This past July was the warmest month on record for the past 41 years, according to researchers from the Cyprus Institute’s (CyI) Environmental Predictions Department of the Climate and Atmosphere Research Centre of Excellence (CARE-C).

The average temperature at the Athalassa station in Nicosia was 40.0°C in July, the warmest month on record over the last four decades. In addition, the most consecutive high temperatures, lasting 16 days, were also recorded during the month.

Using data from meteorological stations of the Department of Meteorology, CyI researchers analysed the annual variations of the average temperature above or below the long-term average for each summer month at the Athalassa station, from 1983 (when recordings began) until 2023. Conditions in June 2023 were within normal range, with the mean monthly temperature at 33.9°C, almost identical to the long-term average. In contrast, the temperature increased during the next two summer months, with the mean air temperature being 40.0°C for July and 38.9°C for August, 2.6°C and 1.5°C higher than normal compared to the 1991-2020 period, respectively.

In addition to the monthly average temperature increase, recent summers in Cyprus have also seen unusually high temperatures on individual days. For example, during 2020 at the Athalassa station, a total of 48 days with a maximum temperature above 40.0°C were recorded, of which 30 during the summer and the rest in other months: 6 in May, 9 in September and 1 in October. In the summer of 2023, consecutive days with very high temperatures exceeding 40.0°C were recorded every day between 13 and 29 July (a period of 16 days). This duration of extreme heat is unprecedented in the last 41 years, based on data collected at the Athalassa station. The previous record was recorded in July 1987 and July 2000, when there were 10 consecutive days with a maximum temperature exceeding 40.0°C.

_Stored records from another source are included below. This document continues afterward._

Relaxed structures from a DFT study of interstitial Cl in TiO2 (P42/mnm)

They can include metastable forms and reference structures, such as a clean host or a free molecule. Learned potentials proposed many of the starting structures, and made any amorphous part.

A periodic cell (ClO52Ti26, net moment 1 μB), relaxed in DD-RSH-CAM:
79
Lattice="9.1927 0 -2.9531 0 4.5963 -8.8593 4.5963 9.1927 0" pbc="T T T"
O 8.309 5.432 -10.374
Ti 6.887 6.932 -10.351
O 8.309 10.041 -10.362
Ti 11.421 11.365 -10.265
O 10.119 12.843 -10.323
O 10.214 8.509 -10.162
Ti 9.286 4.578 -8.881
Cl 1.899 5.211 -8.882
O 6.08 5.986 -8.865
O 3.316 7.758 -8.868
O 7.814 7.785 -8.875
Ti 4.602 9.174 -8.864
O 6.041 10.541 -8.856
O 7.823 12.305 -8.85
O 12.374 12.336 -8.868
Ti 4.8 4.602 -8.842
Ti 9.117 9.23 -8.817
O 10.578 10.633 -8.787
O 5.54 3.694 -7.371
O 8.324 5.49 -7.445
Ti 2.297 7.033 -7.353
O 5.536 8.291 -7.372
O 10.092 8.306 -7.382
O 3.718 10.049 -7.375
O 12.932 10.071 -7.386
Ti 6.873 11.462 -7.397
Ti 11.616 11.471 -7.384
O 3.891 5.538 -7.335
Ti 6.919 6.933 -7.348
O 8.304 10.071 -7.321
O 5.395 12.719 -7.337
Ti 9.102 4.635 -5.95
O 1.445 5.997 -5.996
O 10.575 6.039 -5.987
O 3.188 3.193 -5.914
O 7.822 3.18 -5.891
Ti 4.587 4.602 -5.944
O 6.085 5.985 -5.892
O 3.217 7.807 -5.9
O 7.826 7.761 -5.9
Ti 4.657 9.201 -5.881
Ti 9.266 9.184 -5.888
O 6.043 10.554 -5.872
O 10.631 10.583 -5.887
O 10.216 3.915 -4.619
O 0.893 3.686 -4.462
Ti 11.359 6.778 -4.468
Ti 2.33 2.295 -4.444
Ti 6.823 2.3 -4.427
O 5.51 3.677 -4.413
O 3.738 5.492 -4.437
O 8.328 5.464 -4.414
Ti 6.965 6.83 -4.433
Ti 2.341 6.953 -4.415
O 5.513 8.278 -4.423
O 10.105 8.252 -4.445
O 12.91 10.02 -4.419
O 8.334 10.072 -4.417
O 6.077 1.378 -2.967
O 10.187 2.436 -2.96
O 3.21 3.208 -2.99
O 7.785 3.212 -2.952
Ti 9.3 4.405 -2.958
Ti 4.627 4.637 -2.977
O 10.578 5.932 -2.955
O 6.044 5.957 -2.975
O 12.289 7.664 -2.961
O 3.174 7.755 -2.97
Ti 13.444 9.004 -2.968
O 1.451 1.405 -2.9
O 7.794 7.778 -2.922
Ti 4.678 9.102 -2.918
Ti 9.158 9.186 -2.917
O 3.902 0.937 -1.53
Ti 2.295 2.445 -1.532
O 5.518 3.687 -1.491
O 3.711 5.456 -1.487
Ti 6.961 6.797 -1.476
O 5.383 8.119 -1.542

A periodic cell (ClO52Ti26, charge -1), relaxed in DD-RSH-CAM:
79
Lattice="9.1927 0 -2.9531 0 4.5963 -8.8593 4.5963 9.1927 0" pbc="T T T"
O 10.171 8.341 -10.355
O 8.44 10.035 -10.374
Ti 11.537 11.54 -10.399
O 8.278 5.554 -10.335
Ti 6.823 7.077 -10.325
O 9.944 12.833 -10.201
O 12.368 12.452 -8.952
Ti 4.528 4.666 -8.914
Ti 9.324 4.7 -8.86
O 6.002 6.097 -8.903
O 10.631 6.069 -8.868
O 1.52 6.194 -8.875
O 7.818 7.837 -8.89
O 3.255 7.91 -8.921
Ti 4.504 9.617 -8.911
O 6.119 10.588 -8.913
O 10.625 10.65 -8.884
O 3.794 11.607 -8.889
Ti 9.33 9.187 -8.804
O 7.841 12.391 -8.824
Ti 2.382 7.013 -7.484
O 12.891 10.199 -7.486
Ti 11.438 11.649 -7.465
O 0.852 3.763 -7.398
O 5.533 3.798 -7.397
O 3.719 5.554 -7.391
O 8.32 5.553 -7.402
Ti 6.895 6.967 -7.419
O 10.144 8.335 -7.415
O 5.516 8.386 -7.45
O 8.35 10.121 -7.447
Ti 6.918 11.639 -7.381
O 3.646 10.005 -7.269
O 3.209 3.251 -5.958
Ti 4.712 9.128 -6
O 7.828 3.229 -5.945
Ti 4.647 4.738 -5.938
Ti 9.234 4.737 -5.938
O 6.005 6.085 -5.938
O 10.64 6.064 -5.932
O 3.279 7.797 -5.876
O 7.745 7.87 -5.949
Ti 9.134 9.338 -5.908
O 6.058 10.624 -5.942
O 10.62 10.674 -5.947
O 9.984 8.271 -4.621
Ti 6.92 2.423 -4.505
O 0.923 3.78 -4.487
O 5.539 3.771 -4.515
O 10.143 3.759 -4.499
O 3.749 5.541 -4.456
O 8.35 5.517 -4.477
Ti 2.354 6.932 -4.455
O 8.267 0.919 -4.415
Ti 2.316 2.293 -4.448
Ti 6.948 7.022 -4.406
Ti 11.529 6.997 -4.4
O 5.497 8.386 -4.39
O 8.343 10.121 -4.439
Ti 4.412 9.438 -3.13
O 1.374 1.543 -3.017
O 5.962 1.559 -2.977
O 3.272 3.195 -3.037
O 7.83 3.247 -2.994
Ti 4.599 4.541 -3
Ti 9.312 4.53 -3.045
O 6.114 6.02 -2.967
O 10.612 6.014 -3.002
O 7.914 7.738 -2.994
Ti 9.534 9.145 -2.98
O 3.208 7.89 -2.938
O 11.468 8.462 -2.941
Ti 13.271 9.052 -2.838
O 3.646 5.444 -1.685
O 3.752 0.931 -1.524
Ti 2.38 2.312 -1.465
O 5.526 3.833 -1.5
Ti 7.165 6.65 -1.542
Cl 5.757 8.504 -1.433

A periodic cell (ClO52Ti26, net moment 1 μB), relaxed in DD-RSH-CAM:
79
Lattice="9.1927 0 -2.9531 0 4.5963 -8.8593 4.5963 9.1927 0" pbc="T T T"
O 10.172 8.346 -10.359
O 8.436 10.032 -10.371
Ti 11.576 11.568 -10.376
O 8.323 5.611 -10.285
Ti 6.873 7.039 -10.321
O 9.94 12.853 -10.234
Ti 4.532 4.653 -8.917
O 6.011 6.066 -8.897
O 10.634 6.071 -8.854
O 1.402 6.154 -8.868
O 3.238 7.812 -8.916
O 7.816 7.837 -8.878
Ti 4.569 9.29 -8.91
O 6.055 10.588 -8.911
O 10.639 10.664 -8.909
O 12.397 12.464 -8.938
Ti 9.311 4.642 -8.837
Ti 9.326 9.192 -8.817
O 7.838 12.364 -8.838
O 12.883 10.191 -7.52
O 0.896 3.808 -7.394
O 5.517 3.79 -7.403
O 3.694 5.528 -7.393
O 8.331 5.551 -7.387
Ti 2.328 6.947 -7.447
Ti 6.929 6.908 -7.412
O 5.506 8.333 -7.449
O 10.136 8.345 -7.403
O 3.701 10.041 -7.381
O 8.347 10.115 -7.448
Ti 6.904 11.625 -7.412
Ti 11.416 11.632 -7.434
O 3.206 3.232 -5.954
Ti 4.692 9.17 -6.011
O 10.62 10.676 -5.956
O 7.816 3.239 -5.947
Ti 4.64 4.724 -5.942
Ti 9.228 4.725 -5.914
O 6.007 6.057 -5.94
O 10.659 6.075 -5.911
O 3.249 7.811 -5.906
O 7.755 7.859 -5.946
Ti 9.12 9.32 -5.917
O 6.043 10.626 -5.948
O 10.005 8.301 -4.584
O 8.291 0.959 -4.455
Ti 2.334 2.312 -4.467
Ti 6.897 2.451 -4.481
O 0.936 3.782 -4.469
O 5.511 3.761 -4.493
O 10.147 3.764 -4.484
O 8.363 5.514 -4.466
Ti 2.342 6.948 -4.465
O 3.739 5.541 -4.445
Ti 6.927 7.03 -4.403
Ti 11.529 7.028 -4.434
O 5.486 8.387 -4.426
O 8.328 10.117 -4.429
Ti 4.41 9.441 -3.142
O 5.981 1.515 -2.977
O 1.355 1.553 -3.035
O 3.244 3.202 -3.007
O 7.829 3.241 -2.991
Ti 4.552 4.588 -2.992
Ti 9.334 4.572 -3.032
O 6.082 6.007 -2.975
O 10.656 6.058 -3
O 7.897 7.726 -3.009
O 3.215 7.897 -2.954
Ti 9.445 9.166 -2.978
Ti 8.842 0.066 -2.859
O 11.605 8.49 -2.872
O 3.687 5.435 -1.579
O 3.719 0.922 -1.529
Ti 2.322 2.273 -1.496
O 5.525 3.771 -1.506
Ti 7.108 6.605 -1.522
Cl 5.809 8.529 -1.503
O 3.808 7.293 -0.112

It is worth noting that the deviations from the long-term average for the Athalassa station (and similar deviations recorded at other stations in Cyprus) are much larger than the temperature deviations reported by C3S for the whole planet. Also, the continuous extreme temperatures recorded in July in Cyprus are another indication that global warming is occurring with different intensity on a regional scale, and clear evidence that the eastern Mediterranean and the Middle East are a climate change hotspot, it said.

Worldwide, this summer was by far the warmest on record with an average temperature of 16.77°C, or 0.66°C above average, according to data from the Copernicus Climate Change Service (C3S).